A 16-page insert in a 16-page edition of the tabloid La Critica, one of the EPASA newspapers that Judge Marquínez found was bought for Ricardo Martinelli with public funds skimmed off by way of kickbacks on overpriced public works contracts. The insert is Martinelli’s motion for the Supreme Court to essentially retry his money laundering case on the facts, in doing so delaying the final sentence so that he remains on the ballot for May’s presidential election. If the high court refuses to hear it, he may be serving his ten years and eight months prison sentence by then.
It’s all pretty scurrilous
photo and notes by Eric Jackson
The DEFENSE put two members of Martinelli’s inner circle on their witness list, but they did not show up to testify at his trial in the New Business case? As in, they declined to risk possible self-incrimination or perjury charges so it’s the judge’s fault that the defense could not produce its own witnesses?
Such is the stuff of Ricardo Martinelli’s last-ditch appeal before Panama’s Supreme Court of Justice.

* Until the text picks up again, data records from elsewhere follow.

## C6H11N9O10 in P21, N 1s core level
HSE06 results
E<sub>B</sub> referred to the valence-band maximum (VBM): 400.48 eV

## wurtzite-derived Mg2SbN3 in Cmc21, Mg 2p core level, reference: magnesium, in space group 194
r²SCAN results
E<sub>B</sub> referred to the valence-band maximum (VBM): 47.82 eV
core-level shift: -1.68 eV
initial-state component of the XPS chemical shift: -3.34 eV
core-hole screening contribution to the binding energy shift: 1.66 eV

## Ba<sub>2</sub>CaS<sub>3</sub> in Immm, no. 71, S 2p photoelectron line, reference: 2H-TaS2, in space group 194
r²SCAN results
E<sub>B</sub> referred to the valence-band maximum (VBM): 159.56 eV
core-level shift: -1.25 eV
initial-state component of the XPS chemical shift: -2.14 eV
core-hole screening contribution to the binding energy shift: 0.89 eV

## BiInO<sub>3</sub> in Pnma, no. 62, Bi 4f photoelectron line, reference: bismuth, in space group 166
r²SCAN results
E<sub>B</sub> referred to the valence-band maximum (VBM): 157.32 eV
core-level shift: 0.32 eV
initial-state component of the XPS chemical shift: -0.88 eV
core-hole screening contribution to the binding energy shift: 1.20 eV

## ZnO, Zn 2p photoelectron line, reference: zinc, in space group 194
r²SCAN results
E<sub>B</sub> referred to the valence-band maximum (VBM): 1019.92 eV
core-level shift: -1.88 eV
initial-state component of the XPS chemical shift: -3.92 eV
core-hole screening contribution to the binding energy shift: 2.05 eV

## BaMn2(P2O7)2 in P-1, P 2p3/2 core level
r2SCAN+U results
E<sub>B</sub> referred to the valence-band maximum (VBM): 133.45 eV

## magnetoplumbite-type SrAl<sub>12</sub>O<sub>19</sub>, Sr 3d5/2 photoelectron line
HSE06 results
E<sub>B</sub> referred to the valence-band maximum (VBM): 129.47 eV

## Pb2ZrTiO6 in R3m, O 1s core level
HSE06 results
E<sub>B</sub> referred to the valence-band maximum (VBM): 526.71 eV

It gets worse, both in the December 12 edition of La Critica and in the special insert. At the trial Martinelli pleaded that he doesn’t actually have a controlling interest in the newspaper chain, that the biggest bloc of shares belongs to a shadowy “Grupo Hebreo.” In yesterday’s edition of La Critica he says that the New Business company through which the EPASA newspapers were bought belonged at the time to a guy named Moussa Levy. That is, when everything else is failing, he blames ‘the Jews.’